Re: matthew 18
Have you ever sung the hymn 'When the Roll Is Called Up Yonder' in your church, written by one of your countrymen? Ever noticed the words in the opening lines?:
When the trumpet of the Lord shall sound and time shall be no more,
and the morning breaks, eternal, bright and fair...
You have some very wooden and regimented ideas about how time might be perceived following the second advent. In the context of eternity, most of your questions are largely meaningless. And you also make some very strange assumptions about what I believe. Where have I ever denied that every eye will see him? It is precisely that event that gives your belief in an earthly kingdom its quietus. Every eye will see Him, yet you ask us to believe that those eyes will enter into the glories of an earthly kingdom in their unregenerated, rebellious state. So much so that by the end of this 'glorious' millennium, they all but turn the tables against a beleaguered camp of the saints.
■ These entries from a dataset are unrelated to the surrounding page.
Relaxed structures: Sc3InAlN5

Hydrostatic pressure was applied to Sc3InAlN5. The atoms and the lattice relaxed at each pressure.

Sc3InAlN5 (R3m), relaxed in MS2 (VASP):
{"group": "R3m", "cell": {"a": 3.16, "c": 38.31}, "sites": [["Al", "3a", 0, 0, 0.3998], ["In", "3a", 0, 0, 0.199], ["N", "3a", 0, 0, 0.0956], ["N", "3a", 0, 0, 0.3024], ["N", "3a", 0, 0, 0.4961], ["N", "3a", 0, 0, 0.704], ["N", "3a", 0, 0, 0.9019], ["Sc", "3a", 0, 0, 0.0033], ["Sc", "3a", 0, 0, 0.6016], ["Sc", "3a", 0, 0, 0.7964]]}

Sc3InAlN5 (R3m), at 2 GPa, relaxed in r2SCAN (VASP):
{"group": "R3m", "cell": {"a": 3.153, "c": 38.246}, "sites": [["Al", "3a", 0, 0, 0.6003], ["In", "3a", 0, 0, 0.801], ["N", "3a", 0, 0, 0.0982], ["N", "3a", 0, 0, 0.2961], ["N", "3a", 0, 0, 0.5038], ["N", "3a", 0, 0, 0.6976], ["N", "3a", 0, 0, 0.9044], ["Sc", "3a", 0, 0, 0.2036], ["Sc", "3a", 0, 0, 0.3984], ["Sc", "3a", 0, 0, 0.9967]]}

No, never try to see it my way. Try seeing it from the perspective of Jn 5: 28-29, Rom. 8:18-25, 1 Cor. 15: 20-28, 35-57, 2 Cor. 5:10, 2 Thess. 1: 5-10, 2 Pet. 3:7, 10-13, and Rev. 6:14-17, to cite but a few. Now give me an equivalent weight of Scriptural evidence in favour of a 1,000 year earthly kingdom wherein sin, death, decay and corruption still reign supreme, a kingdom that is overwhelmingly populated for the most part by Christ-hating malcontents, and ostensibly all while Satan himself has been bound so that he is no longer able to decieve them!
Try 'visualizing' that, and tell me if you think that makes any more sense than what you wrongly visualize about 'my' beliefs. I believe the answers to the bulk of your quesions are given in the above references. It's your self-imposed hermeneutical straightjacket - your belief in a temporal earthly kingdom - that prevents you from seeing them.
Time to shed those millennial spectacles of yours and see the true light of gospel truth.